Presenting the paper, ERB Senior Research Fellow and Principal Consultant, Dr Deogratias Mushi said that the study doesn’t recommend wage boards be asked to re-determine and reset minimum wages since over 50 per cent of employers have already implemented the order. By the same token, it does not recommend that the order be reinforced because there are obvious observations and indications that some employers cannot afford the new scales.
The report, he said, is set in such a way that the recommendations will not generate further distortions and complains and that if offered the best compromise between the various stakeholders within the minimum wage bracket. “The new wage rates were not set on the basis of any objective criteria … they were based on observations from meetings in which many of the sampled employers were represented,” he said.
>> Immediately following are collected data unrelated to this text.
Simulation summary

Crystal; Symmetry; Case; Theory; Result; expt.
ordered Cd₀.₅Zn₀.₅As₂; F222, #22; -; HSE06; calculated Eg^dir 1.63 eV; -
Na₂SnO₂ (sodium stannite); P2₁2₁2₁, #19; -; r²SCAN+rVV10 with independent particles and HSE06's gap, at 589 nm; "double refraction at 589 nm (if that is longer than the direct-gap wavelength) 0.197; refractive index at 589 nm (for photon energies below the direct gap) 2.15"; -
delafossite CuScO2; R-3m; temperature: 300, bands: hse06, carriers: holes, doping: 19; strained cells' stresses (r²SCAN); longitudinal modulus M passed to AMSET 216 GPa; -
Zr₂B₂S; P6̄m2, #187; -; r²SCAN+rVV10; net magnetic moment μ 0.00 μB/atom; -
LiTc₃Pd₂; P6̄m2, #187; -; r2SCAN; "logarithmic moment ω_log of the Eliashberg spectral function at the r2SCAN level 17.2 meV; London magnetic penetration depth of the defect-free crystal from r2SCAN 49 nm; coherence length ξ of the defect-free superconductor calculated with the r2SCAN functional 16 nm; spread of SC gap Δ(k) over the FS, r2SCAN 64 %; twice the first moment of the Eliashberg function α²F(ω) in r2SCAN 408 meV²"; -
WSF₄; I4mm, #107; -; r²SCAN+D4, at 0 K, by one route; spontaneous polarization 79.2 μC/cm2; -
LaSiH; Cmcm, #63; -; r2SCAN; room-temperature resistivity 34.2 micro-ohm cm; -
zinc-blende magnesium selenide; -; -; r²SCAN+rVV10; "maximum electromechanical coupling coefficient k_t² 1.6 %; maximum longitudinal piezoelectric coefficient d33 5.5 pC/N; maximum longitudinal piezoelectric constant e33 0.28 C/m²; maximum effective transverse piezoelectric coefficient e31,f 0.25 C/m²; maximum piezoelectric voltage constant g33 90.1 mV m/N; highest thin-film figure of merit for energy harvesting (e31,f²/ε) 1.1 GPa"; -
MnThSe₃; Cmcm, #63; -; r2SCAN; average volume per atom 24.2 Å³ per atom; volume 23.95 Å³/atom (diffraction)
Tl₃VS₄ (thallium vanadium sulfide); I4̄3m, #217; -; r²SCAN+rVV10; ΔHf -0.72 eV per atom; -
TaH₂ (tantalum dihydride); P6₃mc, #186; -; r2SCAN; "density 13.19 g/cm³; energy relative to competing phases -7 meV per atom; DOS at EF 0.21 per eV per atom"; -
HgAsO₃; P3̄1m, #162; -; r²SCAN+D4; "density 6.89 g/cm³; energy relative to competing phases -16 meV per atom"; -
SrMn₂Bi₂; P3̄m1, #164; -; r²SCAN, averaged at 300 K; average hole effective mass 0.40 m0; -
KBa₂Bi₃O₉; P3̄m1, #164; -; r2SCAN; "density 7.51 g/cm³; energy relative to competing phases -2 meV per atom; atomization energy per atom 4.26 eV per atom; DOS at EF 0.09 per eV per atom"; -
V₁₄OsSb; R3̄m, #166; -; r2SCAN; net magnetic moment μ 0.00 μB/atom; -
Na₂Li₄Au₃In₃; I4̄m2, #119; -; r²SCAN, for the best-conducting or the mean polarisation; lowest plasmon resonance energy (max-conductivity or avg. polarization) 2.78 eV; -
LaCd₂; P6/mmm, #191; -; r2SCAN; "spread of SC gap Δ(k) over the FS, r2SCAN 51 %; coherence length ξ of the defect-free superconductor calculated with the r2SCAN functional 95 nm; London magnetic penetration depth of the defect-free crystal from r2SCAN 60 nm; twice the first moment of the Eliashberg function α²F(ω) in r2SCAN 59 meV²; logarithmic moment ω_log of the Eliashberg spectral function at the r2SCAN level 6.8 meV; thermodynamic critical magnetic field at 0 K 43 mT"; -
AuTaS₂; P6̄m2, #187; -; PBEsol; "twice the first moment of the Eliashberg function α²F(ω) 78 meV²; logarithmic average phonon frequency ω_log 9.2 meV"; -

He said that the variation of minimum wage by sector is significantly high with a standard deviation of 105,486/-, which is more than the minimum wages set for some of the sectors. In its findings, the team also said that the sub-categories of the minimum wage sectors were too vaguely defined and difficult to establish the implied boundaries.
The team therefore recommended that there should be clear definitions and boundaries of sector and sub-sector employers and that all should be enlisted by their categories accordingly, before announcing a new minimum wage order. The 2007 wage order has multiple wage rates for eight sectors that include health services, agricultural services, commercial, industrial and trade services, transport and communication, mining, marine and fishing, domestic services including hotels and private security.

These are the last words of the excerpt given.